Aug 10, 2011 at 5:00 am

As I was growing up in Southern Indiana, Steve’s Pizza King was a staple. It just was. So when I moved to Louisville a number of years ago, I was surprised by how few people here even knew it existed. Given that Louisvillians tend to believe there is nothing in Indiana worth crossing the bridge for, I guess I should not have been surprised.

Well, I’m here to tell you, as a former Hoosier, there is at least one destination that’s worth the adventure.

I recently decided to revisit the tiny, dank Steve’s Pizza King at 1066 Kehoe Lane in Jeffersonville, just a few blocks from where I spent the first 11 years of my life. I was a shy, neurotic kid who would only eat cheese pizza, and I recall going there with my mother once to get a carryout pizza for dinner and seeing a woman with a glass eye. It scared the hell out of me.

I took my girlfriend, Cynthia, along with me for her first Steve’s Pizza King visit, and she wondered aloud if Southern Indiana is “the land that time forgot.” Yes, the tiny Pizza King space is still steeped in the 1970s in a tiny white structure that used to house a quickie food-mart called Cliff’s Market, back before Thornton’s ruled America.
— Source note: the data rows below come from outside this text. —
Computed values

[SevenNet-l3i5 (machine-learned potential)] Na2CuF4 (sodium copper fluoride) (P21/c, No. 14), under uniaxial strain of +3% in the [010] direction: volume per atom = 12.9 Å^3/atom; vs measured: unstrained Na2CuF4 (P21/c): volume = 12.26 Å³/atom (diffraction)
[DFT-PBEsol] CrAl2B2 (chromium aluminum boride) (Imm2, No. 44): volume per atom = 11.4 Å^3/atom
[GFN1-xTB (tight binding)] fluorite-type NiSi2, at a pressure of 4 GPa: volume per atom = 14.4 Å^3/atom; vs measured: NiSi2 (Fm-3m) at ambient pressure: volume = 13.17 Å³/atom (diffraction)
[DFT-r2SCAN] Hf2Ni3Si4 (hafnium nickel silicide) (Cmce, No. 64), (001)-plane biaxial strain: +2%: volume per atom = 13.6 Å^3/atom
[DFT-PBE] LuSi2 (P6/mmm): volume per atom = 18.3 Å^3/atom; vs measured: volume = 16.31 Å³/atom (diffraction)
[revPBE+D3(BJ)] Cs2AgInCl6 double perovskite (Fm-3m): volume per atom = 29.7 Å^3/atom; vs measured: volume = 28.68 Å³/atom (213 K, diffraction)
[PET-OMat-S (machine-learned potential)] Ni5Ir3Ge2Si6 (Pm, No. 6), (001)-plane biaxial strain: +2%: volume per atom = 13.8 Å^3/atom
[r2SCAN+rVV10] K2ClBr (R-3m, No. 166), (0001)-plane biaxial strain: -3%: volume per atom = 31.7 Å^3/atom
[DFT-PBE] intermetallic WMoIrPt (Pmm2, No. 25): volume per atom = 15.2 Å^3/atom
[DFT-r2SCAN] YAlO3 (yttrium aluminum oxide) (Imma, No. 74), under uniaxial strain of -0.75% in the [100] direction: volume per atom = 10.1 Å^3/atom; vs measured: unstrained YAlO3 (P63/mmc): volume = 12.34 Å³/atom (diffraction)
[DFT-PBEsol] TaNb4P5 (tantalum niobium phosphide) (P-6m2, No. 187), (0001)-plane biaxial strain: -1%: volume per atom = 15.4 Å^3/atom
[PET-OMat-S (machine-learned potential)] SnMg3S2Te2 (P4/mmm, No. 123): volume per atom = 24.6 Å^3/atom
[DFT-r2SCAN] Pb2Sn2Se3Te (P4/mmm, No. 123): volume per atom = 29.9 Å^3/atom
[GFN1-xTB (tight binding)] Bi3SbTe6 (R3m, No. 160): volume per atom = 30.2 Å^3/atom
[rigid-ion Morse (force field)] t-ZrO2, under uniaxial strain of -2.25% in the [110] direction (remark: doubtful): volume per atom = 10.8 Å^3/atom; vs measured: unstrained ZrO2 (P42/nmc): volume = 11.16 Å³/atom (diffraction)
[PET-OMat-S (machine-learned potential)] cubic perovskite BiKO3 (Pm-3m, No. 221): volume per atom = 15.8 Å^3/atom
[MACE-MPA-0 (machine-learned potential)] Li6CO (P-6m2): volume per atom = 9.9 Å^3/atom
[SevenNet-0 (machine-learned potential)] SnGeSi10 (Cm, No. 8), (001)-plane biaxial strain: +1.2%: volume per atom = 21.9 Å^3/atom
[DFT-PBE] Sn2Ge3Si3 (Cm), +1.6% uniaxial strain along [001]: volume per atom = 25.5 Å^3/atom
[PET-MAD-S 1.6+D3(BJ) (machine-learned potential)] AgNa4F3Br2 (Immm, No. 71): volume per atom = 17.8 Å^3/atom
[GFN1-xTB (tight binding)] Sn5Si7 (tin silicide) (P3m1, No. 156), (10-10)-plane biaxial strain: +1.6%: volume per atom = 26.5 Å^3/atom
[MACE-MPA-0 (machine-learned potential)] intermetallic Bi4Sn (I4/mmm, No. 139): volume per atom = 31.2 Å^3/atom
[PET-MAD-S 1.6 (machine-learned potential)] HfZrO4 (hafnium zirconium oxide) (P-4m2, No. 115), at a pressure of 4 GPa: volume per atom = 11.0 Å^3/atom
[DFT-PBEsol] Ni6GaAl (P4/mmm), -1% biaxial strain in the (001) plane: volume per atom = 10.9 Å^3/atom
[PET-OMat-S (machine-learned potential)] ZrTaInC (P-6m2): volume per atom = 17.0 Å^3/atom
[SevenNet-0 (machine-learned potential)] Cs4NiAs2Cl12 (R-3m): volume per atom = 31.3 Å^3/atom
[DFT-PBE] Li2Zn2PAs (R3m): volume per atom = 16.8 Å^3/atom
[DFT-PBEsol] ZrTi2CrC4 (zirconium titanium chromium carbide) (C2/m, No. 12), (001)-plane biaxial strain: +1%: volume per atom = 10.4 Å^3/atom
[SevenNet-0 (machine-learned potential)] Ge3Sn3N8 (P-6): volume per atom = 14.9 Å^3/atom
[PBE+D3(BJ)] BaCa3O4 (barium calcium oxide) (C2/m, No. 12), (010)-plane biaxial strain: -2.25%: volume per atom = 15.4 Å^3/atom
[DFT-r2SCAN] zinc blende NbN: volume per atom = 13.4 Å^3/atom; vs measured: NbN (Fm-3m): volume = 10.52 Å³/atom (diffraction)
[DFT-PBEsol] beta-NaFeO2-type ZnGeN2: volume per atom = 11.3 Å^3/atom; vs measured: volume = 11.40 Å³/atom (diffraction)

The super-thin and unique Pizza King seemed almost as tasty as when I was enjoying the splendor as a pre-teen. Yes, I said “almost.” Because really, as Cynthia pointed out, is anything ever as good as it seemed when you were a kid?

The Pizza King crust is cracker-like, always crispy and a bit charred. Hey, it’s part of the charm. Toppings are finely diced and spread over the tomato sauce, which means more balanced flavor on the pie — for example, instead of getting two or three round pepperonis per slice, you have a layer of diced pepperoni.
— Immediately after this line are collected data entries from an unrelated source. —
Formula, Symmetry, System, Functional, Remark, Result
rhombohedral P2TeS6, R3, "Cl replacing S, Wyckoff 9b, (x, y, z) = (-0.01, 0.31, 0.97)", r2SCAN+rVV10 with HSE06 band edges, -, unpaired electron number in the q = +1 state 0.00; unpaired electron number in the q = 0 state 1; unpaired electron number in the q = -1 state 0.00
hexagonal ordered W0.5Mo0.5S2, P-6m2, Mo monovacancy, r2SCAN+rVV10 with HSE06 band edges, -, unpaired electron number in the q = 0 state 0.00; unpaired electron number in the q = -1 state 1; unpaired electron number in the q = -2 state 2
beta-ZnP2, P21/c, "Zn vacancy, site 4e at 0.08 0.25 0.39", r2SCAN with HSE06 band edges, further charges may be stable, unpaired electron number in the q = 0 state 0.00; unpaired electron number in the q = -1 state 1; unpaired electron number in the q = -2 state 0.00
rhombohedral KTlO2, R-3m, N replacing O, r2SCAN with HSE06 band edges, -, unpaired electron number in the q = +3 state 2; unpaired electron number in the q = +2 state 1; unpaired electron number in the q = +1 state 0.00; unpaired electron number in the q = 0 state 1; unpaired electron number in the q = -1 state 0.00
tetragonal strontium molybdate, -, Cl replacing O, r2SCAN with HSE06 band edges, -, unpaired electron number in the q = +1 state 0.00; unpaired electron number in the q = 0 state 1
KZn2(BO3)Cl2, R32, Be on B's site, r2SCAN with HSE06 band edges, further charges may be stable, unpaired electron number in the q = 0 state 1; unpaired electron number in the q = -1 state 0.00
tetragonal ordered Mg0.25Hg0.25Cd0.5S, I-42m, Ni replacing Mg, r2SCAN+rVV10 with HSE06 band edges, -, unpaired electron number in the q = +1 state 3; unpaired electron number in the q = 0 state 2; unpaired electron number in the q = -1 state 1
orthorhombic Ga2GeO5, Cmcm, Fe replacing Ga, r2SCAN with HSE06 band edges, further charges may be stable, unpaired electron number in the q = +2 state 3; unpaired electron number in the q = +1 state 4; unpaired electron number in the q = 0 state 5; unpaired electron number in the q = -1 state 4
La2WO6, Pmn21, "O vacancy, site 2a at 0 0.01 0.54", r2SCAN with HSE06 band edges, further charges may be stable, unpaired electron number in the q = +2 state 0.00; unpaired electron number in the q = +1 state 1
tetragonal AgCuHgGeS4, I-4, vanadium replacing Cu, r2SCAN with HSE06 band edges, further charges may be stable, unpaired electron number in the q = +2 state 2; unpaired electron number in the q = +1 state 3
orthorhombic CsYCdSe3, Cmcm, Li replacing Cd, r2SCAN+rVV10 with HSE06 band edges, further charges may be stable, unpaired electron number in the q = 0 state 1; unpaired electron number in the q = -1 state 0.00
trigonal cesium nitrite (CsNO2), P3_121, H in an interstitial position, r2SCAN with HSE06 band edges, -, unpaired electron number in the q = +1 state 0.00; unpaired electron number in the q = 0 state 1; unpaired electron number in the q = -1 state 0.00
kiddcreekite (Cu6SnWS8), -, Cu-on-Sn antisite, r2SCAN with HSE06 band edges, further charges may be stable, unpaired electron number in the q = 0 state 1; unpaired electron number in the q = -1 state 2; unpaired electron number in the q = -2 state 1
diamond cubic Si, Fd-3m, interstitial Zn, r2SCAN with HSE06 band edges, further charges may be stable, unpaired electron number in the q = +1 state 1; unpaired electron number in the q = 0 state 0.00
tetragonal ordered Mg0.2Cd0.8S, I-4, Li replacing Mg, r2SCAN+rVV10 with HSE06 band edges, -, unpaired electron number in the q = +1 state 0.00; unpaired electron number in the q = 0 state 1; unpaired electron number in the q = -1 state 0.00
monoclinic arsenic(III) selenide (As2Se3), C2/m, "Ge replacing As, 4i Wyckoff site with reduced coordinates (0.3, 0, 0.86)", r2SCAN+rVV10 with HSE06 band edges, -, unpaired electron number in the q = +1 state 0.00; unpaired electron number in the q = 0 state 1; unpaired electron number in the q = -1 state 0.00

What happens in practice, however, is you end up with the bulk of your toppings in the middle, the amount tapering off as you move toward the edges. As a result, the edge pieces slowly but surely focus more on the sweet tomato sauce. As for the middle part of the pie? Since that area of the crust doesn’t get as crisp, the result is a gooey, thicker hunk of pizza that may even need to be folded like a New York-style slice. (I am drooling as I type this.)

Oh, and did I mention Pizza King pizzas are cut in squares and not traditional slices? Yeah, that’s also part of the charm.

Anyway, when we ordered our pie during our recent visit, the harried cashier/cook/carryout coordinator said, “It will be about eight minutes.” So we sat in one of the curiously high-walled booths and waited. Napkins are stacked on the booth’s edges, above diners’ heads. If you pump a quarter into a slot in the wall, you can watch TV while you eat. I am not making this up.

After about, oh, eight minutes, our pizza was brought out on a timeworn and heavily warped pan.

Cynthia noted that Pizza King appeared to be the perfect pizza for kids, because crust isn’t wasted. It’s also economical because a small pie starts at around $7. Plus, the smaller pieces also mean your young ones won’t get halfway through a slice, only to suddenly belch and say, “Mommy, I’m full.” Brilliant.

Oh, and it should be noted that while we stuck with the time-honored pepperoni pizza (although the double pepperoni option is always tempting), it is worth trying Pizza King’s sausage pizza. The sausage is laced with fennel seeds, adding a unique flavor to the mix.

There’s also a more dine-in friendly Steve’s Pizza King at 3825 Charlestown Road in New Albany, which even has a toy train that — when in operation — brings drinks to your booth.

If you go and happen to see an 11-year-old boy there enjoying his first Pizza King pie — well, know that in all likelihood that kid will be me someday. (But hopefully without the neuroses.)